◆ **What to produce**
Using the text on non-wandering points of a homeomorphism, answer each part briefly.
(a) Which book, and which page and exercise number in it, does the problem come from?
(b) According to the cited Cor. 1.4, if $U$ is a neighborhood of $\Omega(f)$, what holds for every $x \in X$?
(c) What does $\operatorname{Nbhd}(x)$ stand for in the part that follows "Best Answer"?

◆ **Excerpt provided**
=-=-=
Let $f: X \to X$ be a homeomorphism from a compact metric space $X$ to itself.
$x$ is said to be a non-wandering point of $f$ if for all open neighborhood of $x$ say $U$ there exists $n \in \mathbb{Z}_{\geq1}$ such that $f^n(U) \cap U \neq \emptyset$. The set of all non-wandering points of $f$ is denoted by $\Omega(f)$. I'm trying to prove the following exercise from Shub's Global Stability of Dynamical Systems (p.5,Exr.1.1):
Show that if $ x \in \Omega(f)$ and $U$ is a neighborhood of $x$, there is a sequence of integers $n_i$ tending to infinity such that the intersection $f^{n_i}(U) \cap U$ is non-empty.
There is a proposition in the book (p.2,Cor.1.4) which says if $U$ is a neighborhood of $\Omega(f)$ then for every $x \in X$ there is $ N>0$ such that for every $n \geq N $ , $f^n(x) \in U$.
May I use the proposition above to prove the main problem?
Best Answer
The proposition you are citing says roughly that each orbit comes arbitrarily close to the nonwandering set; it does not seem to be very useful for the purposes of the exercise. Below is an argument.
First let's set up some notation and definitions. Let $X$ be compact metrizable, $f:X\to X$ be a homeomorphism. A point $x\in X$ is called $f$-nonwandering if
$$\forall U\in\operatorname{Nbhd}(x),\exists n=n(U)\in\mathbb{Z}_{\geq1}: f^n(U)\cap U\neq\emptyset.$$
(Here $\operatorname{Nbhd}(x)$ is the collection of open neighborhoods of $x$.)
Let us denote by $\operatorname{NW}(f)$ the set of all $f$-nonwandering points of $X$.
=-=-=
◆ **Collected data**
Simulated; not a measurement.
{"formula": "TiW", "space_group": "P2_1/m", "property": "orbital make-up of the electronic states", "method": {"name": "r²SCAN, with Löwdin's projections of the states", "program": "our DFT code", "known_error": "In our tests on 61 crystals, our DFT code and VASP agreed within 0.05 eV on a centre and 1 point on a share nine times in ten, but another choice of orbitals often changes a share by 10 to 60% of itself, and typically moves a centre by 0.1 eV, or by 0.3 for an early metal's d and 0.7 for a metal's p."}, "notes": ["Our DFT code projects the states on free atoms' orbitals, made orthogonal by Löwdin's method, and our own script averages over energy, so counts and shares are approximate.", "A shell's centre is the mean energy of the middle 80% of its filled states, over all its element's atoms, and its marks are the means around their 10% and 90% points. Its count includes its share of the bonds, so a formally empty shell has one too.", "Energies are from the Fermi level, and states are counted down to −17 eV. A shell may have gaps between its marks, so its centre is a mean and needn't be a level. Weight in a distant band can pull a mark far out, and the centre too.", "Densities of states are of both spins, and are converged to about 5%, except beside narrow peaks and in dips. Those at the Fermi level are averaged over about 0.1 eV, so beside a steep edge they take in its tail.", "The rest of the states lies in shells that aren't named, such as most elements' outer s, or in no orbital, as between the atoms. Most metals' empty p shells aren't projected on, so their neighbours' counts and shares take in part of that weight.", "These states are calculated without spin–orbit coupling, which would split W 5d."], "values": {"filled_shells": {"Ti 3d": {"electrons_per_atom": 2.9, "centre_eV": -1.3, "lower_mark_eV": -3.3, "upper_mark_eV": -0.2}, "W 5d": {"electrons_per_atom": 5.1, "centre_eV": -2.16, "lower_mark_eV": -4.1, "upper_mark_eV": -0.5}}, "states_at_the_fermi_level_per_eV_per_atom": 1.3, "mean_states_per_eV_per_atom_in_ranges_from_the_fermi_level": {"−1.5 to 0 eV": 1.3, "−0.3 to 0 eV": 1.35, "0 to 0.3 eV": 1.1, "0 to 1.5 eV": 0.67}, "shares_at_the_fermi_level_percent": {"Ti 3d": 55, "W 5d": 30, "the rest": 14}, "states_at_the_fermi_level_per_eV_per_atom_of_its_element": {"Ti 3d": 1.44, "W 5d": 0.79}}, "structure": {"cell": {"a": 6.39, "b": 4.504, "c": 6.922, "beta": 103.75}, "sites": [["Ti", "2e", 0.0384, 0.25, 0.1571], ["Ti", "2e", 0.3877, 0.25, 0.5062], ["Ti", "2e", 0.8686, 0.25, 0.507], ["W", "2e", 0.2129, 0.25, 0.8308], ["W", "2e", 0.5403, 0.25, 0.1622], ["W", "2e", 0.7044, 0.25, 0.8348]], "relaxed_in": "r²SCAN", "starting_structure": "a calculated one from the Open Quantum Materials Database"}, "ground_state": {"method": "r²SCAN", "program": "our DFT code", "energy_above_hull_meV_per_atom": 90, "magnetic_order": "none"}, "notes_on_the_results": {"notes": ["Within 1.5 eV of the Fermi level the density of states, per eV and atom and averaged over about 0.1 eV, is highest (1.59) at −0.60 eV. It stays above half of that from −2.53 to +0.62 eV, which reaches beyond those 1.5 eV. Within 1.5 eV of the Fermi level it is lowest (0.34) at +1.15 eV.", "The remaining notes are on the crystal's structure and ground state.", "Another structure of this formula, one from OQMD in space group Cmmm, lies 45 meV per atom below the crystal."]}, "run_times": {"this_property": ["Our DFT code, r²SCAN single point with density of states (12 atoms, 288 k-points, 1,650-point k-mesh for the density of states): 41 s on 16 vCPUs (AMD EPYC)."]}}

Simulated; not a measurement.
{"series": "Adsorption of water and the alcohols, ROH, on Ru(0001), with a quarter layer of O in hcp hollows (2×2), beyond DFT", "what_changes": "the group R", "about": "These values are gathered from the members' own records, and the series may have further members that aren't given here. A pair of members is compared in the methods that have both. The methods disagree on it if two put it in opposite orders, each by more than any stated margin, and it's otherwise too close to tell if one is within that margin. Signs are counted likewise. A percentage is null where the mean size is within the margin. Agreement between methods doesn't show that they're right.", "quantities": [{"quantity": "adsorption energy, in eV", "methods_and_checks": ["Plane-wave PAW DFT, with one adsorbate in a periodic slab's cell. A learned potential proposed the poses, r²SCAN+rVV10 relaxed the best, and the other functionals took its lowest structure, which they relaxed again on metals and left as it was elsewhere, so another form may be lower in them. Each value is for the lowest structure found in which the adsorbate stays whole, counted from the clean slab and the free adsorbate, and is negative for binding. A member that reacted in every start has no such value, and is missing. Reactions weren't searched for and no barrier was calculated, so a member with no remark on a lower product may be only metastable too. Members can also differ in their cell, as each one's coverage shows, and unlike surfaces in their slab's thickness and in how fully they're ended. The methods beyond DFT are single points on r²SCAN+rVV10's structures. The RPA takes the whole slab and PBEsol's orbitals, and rSE adds renormalised single excitations. A CCSD(T)-corrected value is RPA+rSE's on the slab, or failing that r²SCAN+rVV10's, plus CCSD(T)'s difference from it on a capped cluster."], "members": [{"member": "H2O", "note": "1.0 per nm²; O bonded to the surface's Ru at 2.24 Å; in r²SCAN+rVV10 its class is unchecked against measurements; in RPA its class is unchecked against measurements", "RPA": -0.77, "r²SCAN+rVV10": -1.01, "rev-vdW-DF2": -0.85, "vdW-DF2": -0.66, "RPBE": -0.38}, {"member": "EtOH", "note": "1.0 per nm²; O bonded to the surface's Ru at 2.21 Å, hydrogen-bonded; in r²SCAN+rVV10 its class is unchecked against measurements; in RPA its class is unchecked against measurements", "RPA": -0.97, "r²SCAN+rVV10": -1.23, "rev-vdW-DF2": -1.04, "vdW-DF2": -0.86}], "agreement": {"margin": 0.05, "all methods": {"on_each_member's_sign": {"agree": 2, "disagree": 0}, "on_each_pair's_order": {"agree": 1, "disagree": 0}}, "r²SCAN+rVV10 against RPA": {"on_each_member's_sign": {"agree": 2, "disagree": 0}, "on_each_pair's_order": {"agree": 1, "disagree": 0}, "mean_difference": -0.25, "mean_absolute_difference_as_percent_of_the_mean_size": 28.7, "mean_absolute_difference_in_changes_between_members_as_percent_of_their_mean_size": 10.0}, "rev-vdW-DF2 against RPA": {"on_each_member's_sign": {"agree": 2, "disagree": 0}, "on_each_pair's_order": {"agree": 1, "disagree": 0}, "mean_difference": -0.075, "mean_absolute_difference_as_percent_of_the_mean_size": 8.6, "mean_absolute_difference_in_changes_between_members_as_percent_of_their_mean_size": 5.0}, "vdW-DF2 against RPA": {"on_each_member's_sign": {"agree": 2, "disagree": 0}, "on_each_pair's_order": {"agree": 1, "disagree": 0}, "mean_difference": 0.11, "mean_absolute_difference_as_percent_of_the_mean_size": 12.6, "mean_absolute_difference_in_changes_between_members_as_percent_of_their_mean_size": 0.0}}}]}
=-=-=
◆ **Response box**
(a) Shub's Global Stability of Dynamical Systems, p. 5, Exr. 1.1.
(b) There is $N>0$ such that $f^n(x) \in U$ for every $n \geq N$.
(c) The collection of open neighborhoods of $x$.